Somehow, in this darkness I felt hope like no human had ever given me. I’d not asked for divine help and yet, just after Grace’s prayer for me, in came a sudden flow of concern for me, from my heavenly father, that was so present it was almost touchable.
I began living out, practicing the divine instructions that were so detailed it was almost scary. It got even more weird when I would look those instructions up later. I’d come to find that the things I was told to do had already been documented for many years.
So I started listening more and more. And every time I did, every time I acted out what I was told to do to improve my own life and the lives of those around me, everything from my perception of myself and my environment, to my behavior… it all improved by both small, continual steps and large leaps.
I became more and more addicted to the information.
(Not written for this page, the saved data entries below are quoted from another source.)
Computed values

| Compound | Space group | Case | Theory | Remark | Result | expt. |
|---|---|---|---|---|---|---|
| Cd6SSe5 | R3, #146 | neutral S-on-Se antisite (S_{Se}) (site 2 of 3), 24 atoms/cell | HSE06@PBE | - | theoretical widest band gap in the vicinity of the Fermi level 1.470 eV; theoretical energy gap between occupied and unoccupied states 1.470 eV | - |
| ordered Ge0.25Si0.75O2 | C2/m, #12 | neutral O-site vacancy (V_{O}) (site 1 of 3), 36-atom simulation cell, with respect to the elemental phases | SCAN | doubtful: it includes the strain energy of another functional's geometry | formation energy E_f 5.73 eV | - |
| HfGe2Si3N8 | Cm | - | DFT-PBEsol | doubtful: it includes the strain energy of another functional's geometry | formation energy -0.76 eV per atom | - |
| ordered Sn0.25Ge0.25Si0.5O2 | P1, #1 | - | DFT-PBEsol | - | D_calc 3.185 g/cm^3; average nearest-neighbor distance 1.683 Å; cell length a 5.121 Å; unit cell dimension b 5.217 Å; unit-cell parameter c 7.328 Å; average distance d_avg from Ge to the 4 nearest atoms 1.750 Å | - |
| ordered Hf0.5Ti0.5SSe | Pm, #6 | - | DFT-PBE | doubtful: it includes the strain energy of another functional's geometry | formation energy -1.30 eV per atom | - |
| Co2Pd | I4/mmm, #139 | - | PET-OMat-S (machine-learned potential) | - | volume 12.5 Å³ per atom | - |
| Pt3SeS5 | P3m1 | neutral S vacancy (site 3 of 5), 36-atom cell | PBE+D3(BJ) | - | average DOS within approximately ±0.4 eV of the Fermi level 0.220 states/eV per atom | - |
| Hf2ZrSe3Te3 | P3m1 | neutral Zr vacancy, 36-atom cell | PBE+D3(BJ) | - | average DOS within approximately ±0.4 eV of the Fermi level 0.275 states/eV per atom | - |
| ScAl2B5N8 | Cm, #8 | - | DFT-r2SCAN | - | average distance d_avg from Al to the 4 nearest atoms 1.825 Å; average distance d_avg from Sc to the 4 nearest atoms 1.978 Å | - |
| WMo2TaN4 | P-6m2, #187 | neutral W-on-Mo antisite (W_{Mo}), 32-atom simulation cell, with respect to the elemental phases | PET-OMat-S (machine-learned potential) | - | formation energy E_f 0.52 eV | - |
| (100)-oriented BaPb surface | Cmcm, #63 | film 5.3 angstroms in thickness | DFT-PBE | - | work function Φ 2.14 eV | - |
| ordered ZrGe0.5Si0.5O4 | I-4, #82 | neutral O-site vacancy (V_{O}) (next to 1 Ge), 24-atom simulation cell, with respect to the elemental phases | DFT-r2SCAN | doubtful: it includes the strain energy of another functional's geometry | formation energy E_f 4.28 eV | - |
| SbI3Cl2F6 | P-1, #2 | - | DFT (LDA) | doubtful | hole effective mass mh* harmonically averaged over directions 4.205 m₀ | - |
| ordered Sn0.5Ge0.5O2 | Pnc2, #30 | neutral Ge-site vacancy (V_{Ge}), 24 atoms/cell | DFT-r2SCAN | - | average outward relaxation of the first-neighbor shell around the defect 0.088 Å; largest atomic shift in the host crystal 0.273 Å | - |
| (001)-oriented rutile HfO2 surface | - | film 4.8 angstroms in thickness | LAK | - | E_vac − E_CBM 2.29 eV | HfO2 (phase not stated): electron affinity 2.5 eV |
| (11-20)-oriented GaAl2Sb3 surface | P3m1, #156 | film 8.7 angstroms in thickness | r²SCAN+rVV10 | - | ionisation energy 4.99 eV | - |
| (001)-oriented IrCoSi2 surface | P21, #4 | film 9.2 angstroms in thickness | DFT-PBEsol | - | work function Φ 4.73 eV | - |
| beta-MgCl2 | P-3m1 | sheet, 3 layers | rev-vdW-DF2 | - | E_vac − E_CBM 2.59 eV | - |
| Pt3S2Se4 | P-3m1, #164 | - | PBE+D3(BJ) | - | cell length a 3.706 Å; unit-cell parameter c 14.32 Å | - |
| Mg3SnGe2Si2N8 | P1 | - | SevenNet-0 (machine-learned potential) | - | isotropic shear modulus μ (Hill approximation) 64.93 GPa; isotropic Young's modulus in the Voigt–Reuss–Hill (VRH) scheme 167.1 GPa; Γ-point frequency of the computational cell's topmost phonon branch 792.5 cm-1; Poisson's ratio (Hill) 0.286; aggregate compressional wave velocity VP 7.116 km s⁻¹; polycrystalline transverse sound velocity 3.892 km s⁻¹ | - |
| ordered Ga0.5Al1.5O3 | R3, #146 | - | DFT-PBEsol | - | static dielectric constant κ 11.3 | - |
| ordered In0.5Al0.5As0.25Sb0.75 | Pmm2, #25 | - | DFT-PBEsol | - | cell length a 4.391 Å; unit cell dimension b 4.419 Å; unit-cell parameter c 12.43 Å | - |
| TiSSe | P63mc, #186 | two-dimensional (2D) nanosheet, layer number N = 1 | DFT (LDA) | doubtful | E_vac − E_CBM 6.03 eV | - |
| In5GaTe3Se3 | Cm, #8 | - | PET-OMat-S+D3(BJ) (machine-learned potential) | - | volume 31.4 Å³ per atom | - |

I began talking to God more and more frequently. The snowball effect gained momentum and has not stopped gaining since. I started having lessons that grew from seeds of wisdom, like when I heard “How can you believe in forgiveness for others when you can’t forgive yourself?”.
Conclusion. What my life is like now that I’ve been having conversations with God
Is it great? I don’t know how to answer that. In some ways, it’s awful. But I keep asking myself "how I can say that?" because, for every bad situation I’ve been in or am in now, I have guidance from a source that overrides all human insanity.
I’m sad that people are so generally broken, including me (so no judgement). I want to find the switch that puts us all back into a mode of compassion and education, love and fellowship. But since I can’t, I hang on to what my heavenly father teaches me. It greatly lessens the pain of living a broken life in a broken world.
I firmly believe this; that the more we understand something, the less it can hurt us. And when it comes to divine wisdom, all I have to do is let go of the judgement others sling my way, open my mind, ask for an explanation, listen and accept. In doing that, I can understand just about anything I need to. Of course, with that understanding comes comfort and a brighter spiritual future.
So when the neighbor next door is playing the annoyance game, or traffic ceases to smoothly take me where I need to go… when physical pain is nagging like a child pulling the parent’s pant leg, or a loved one does something to make me pull my hair out… I ask God why, he answers, and my world lightens.
It’s not exactly kind to snub someone who loves you, and it’s definitely not wise to deny connection to a source of information that goes far beyond the human collective.